### Work task
Search the entries for the word "hole". Copy each line in which it is found.

─── Source records ───

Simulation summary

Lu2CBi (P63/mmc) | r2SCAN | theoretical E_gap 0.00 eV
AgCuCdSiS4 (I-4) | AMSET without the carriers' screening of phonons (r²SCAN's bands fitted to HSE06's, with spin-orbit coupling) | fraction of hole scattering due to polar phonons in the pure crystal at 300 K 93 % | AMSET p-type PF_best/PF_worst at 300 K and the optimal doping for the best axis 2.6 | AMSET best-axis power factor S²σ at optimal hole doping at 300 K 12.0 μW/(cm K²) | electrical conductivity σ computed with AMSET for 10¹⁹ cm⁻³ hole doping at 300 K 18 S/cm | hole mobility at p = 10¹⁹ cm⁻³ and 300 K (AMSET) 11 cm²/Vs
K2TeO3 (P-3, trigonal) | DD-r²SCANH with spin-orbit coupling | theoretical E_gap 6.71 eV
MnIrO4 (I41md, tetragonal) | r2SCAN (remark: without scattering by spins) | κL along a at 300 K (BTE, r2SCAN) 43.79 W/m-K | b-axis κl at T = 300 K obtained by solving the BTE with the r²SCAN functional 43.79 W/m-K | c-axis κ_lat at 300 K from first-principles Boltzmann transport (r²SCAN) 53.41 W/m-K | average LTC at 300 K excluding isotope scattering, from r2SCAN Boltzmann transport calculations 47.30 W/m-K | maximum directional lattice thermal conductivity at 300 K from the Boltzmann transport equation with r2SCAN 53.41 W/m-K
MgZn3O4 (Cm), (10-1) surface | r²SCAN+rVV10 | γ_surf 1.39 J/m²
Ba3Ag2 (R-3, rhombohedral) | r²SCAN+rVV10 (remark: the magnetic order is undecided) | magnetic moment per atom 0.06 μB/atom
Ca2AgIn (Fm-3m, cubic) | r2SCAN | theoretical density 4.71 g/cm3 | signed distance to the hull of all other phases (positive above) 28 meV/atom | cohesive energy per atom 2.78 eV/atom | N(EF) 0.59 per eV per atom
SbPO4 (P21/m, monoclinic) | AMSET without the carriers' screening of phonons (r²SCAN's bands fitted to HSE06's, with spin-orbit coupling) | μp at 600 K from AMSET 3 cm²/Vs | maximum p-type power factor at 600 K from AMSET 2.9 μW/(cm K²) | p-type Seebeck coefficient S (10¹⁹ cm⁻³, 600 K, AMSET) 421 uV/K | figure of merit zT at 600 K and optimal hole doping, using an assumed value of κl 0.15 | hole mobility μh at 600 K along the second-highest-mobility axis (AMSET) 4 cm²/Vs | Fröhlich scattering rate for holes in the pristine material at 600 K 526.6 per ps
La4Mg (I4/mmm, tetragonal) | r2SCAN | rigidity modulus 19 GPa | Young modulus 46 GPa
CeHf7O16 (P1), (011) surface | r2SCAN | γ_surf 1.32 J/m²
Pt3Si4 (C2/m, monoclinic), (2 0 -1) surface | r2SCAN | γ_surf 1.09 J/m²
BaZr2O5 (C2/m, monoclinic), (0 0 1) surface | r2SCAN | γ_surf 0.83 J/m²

───
─── Source records ───

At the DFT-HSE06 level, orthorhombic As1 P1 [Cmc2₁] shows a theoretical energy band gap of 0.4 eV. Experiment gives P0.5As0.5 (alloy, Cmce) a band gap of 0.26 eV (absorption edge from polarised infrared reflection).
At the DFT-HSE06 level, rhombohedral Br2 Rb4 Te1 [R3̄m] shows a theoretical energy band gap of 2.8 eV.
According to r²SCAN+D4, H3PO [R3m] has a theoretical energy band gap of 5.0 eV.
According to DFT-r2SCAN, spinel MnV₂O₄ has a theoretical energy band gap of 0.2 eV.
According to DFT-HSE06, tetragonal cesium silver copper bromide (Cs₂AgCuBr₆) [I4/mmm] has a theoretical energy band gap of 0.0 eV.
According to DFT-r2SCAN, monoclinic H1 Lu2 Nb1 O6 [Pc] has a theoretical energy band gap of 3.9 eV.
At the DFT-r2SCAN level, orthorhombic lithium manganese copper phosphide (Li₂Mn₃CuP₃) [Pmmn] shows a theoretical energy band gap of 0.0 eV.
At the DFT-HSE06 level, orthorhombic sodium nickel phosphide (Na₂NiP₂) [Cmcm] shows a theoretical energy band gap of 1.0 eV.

───
─── Source records ───

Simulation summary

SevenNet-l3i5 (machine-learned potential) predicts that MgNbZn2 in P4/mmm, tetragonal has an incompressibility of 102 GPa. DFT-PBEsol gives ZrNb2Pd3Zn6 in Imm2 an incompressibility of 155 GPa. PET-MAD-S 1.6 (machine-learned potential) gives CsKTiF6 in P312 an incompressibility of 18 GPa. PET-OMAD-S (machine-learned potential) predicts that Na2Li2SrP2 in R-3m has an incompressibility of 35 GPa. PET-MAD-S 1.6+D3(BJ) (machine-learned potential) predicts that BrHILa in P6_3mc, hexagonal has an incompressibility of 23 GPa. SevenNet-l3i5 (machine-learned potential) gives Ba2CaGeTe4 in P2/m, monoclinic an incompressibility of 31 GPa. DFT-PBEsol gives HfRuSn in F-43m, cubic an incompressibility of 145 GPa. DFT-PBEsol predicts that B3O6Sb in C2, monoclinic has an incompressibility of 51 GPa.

───

### Answer to this task
AgCuCdSiS4 (I-4) | AMSET without the carriers' screening of phonons (r²SCAN's bands fitted to HSE06's, with spin-orbit coupling) | fraction of hole scattering due to polar phonons in the pure crystal at 300 K 93 % | AMSET p-type PF_best/PF_worst at 300 K and the optimal doping for the best axis 2.6 | AMSET best-axis power factor S²σ at optimal hole doping at 300 K 12.0 μW/(cm K²) | electrical conductivity σ computed with AMSET for 10¹⁹ cm⁻³ hole doping at 300 K 18 S/cm | hole mobility at p = 10¹⁹ cm⁻³ and 300 K (AMSET) 11 cm²/Vs
SbPO4 (P21/m, monoclinic) | AMSET without the carriers' screening of phonons (r²SCAN's bands fitted to HSE06's, with spin-orbit coupling) | μp at 600 K from AMSET 3 cm²/Vs | maximum p-type power factor at 600 K from AMSET 2.9 μW/(cm K²) | p-type Seebeck coefficient S (10¹⁹ cm⁻³, 600 K, AMSET) 421 uV/K | figure of merit zT at 600 K and optimal hole doping, using an assumed value of κl 0.15 | hole mobility μh at 600 K along the second-highest-mobility axis (AMSET) 4 cm²/Vs | Fröhlich scattering rate for holes in the pristine material at 600 K 526.6 per ps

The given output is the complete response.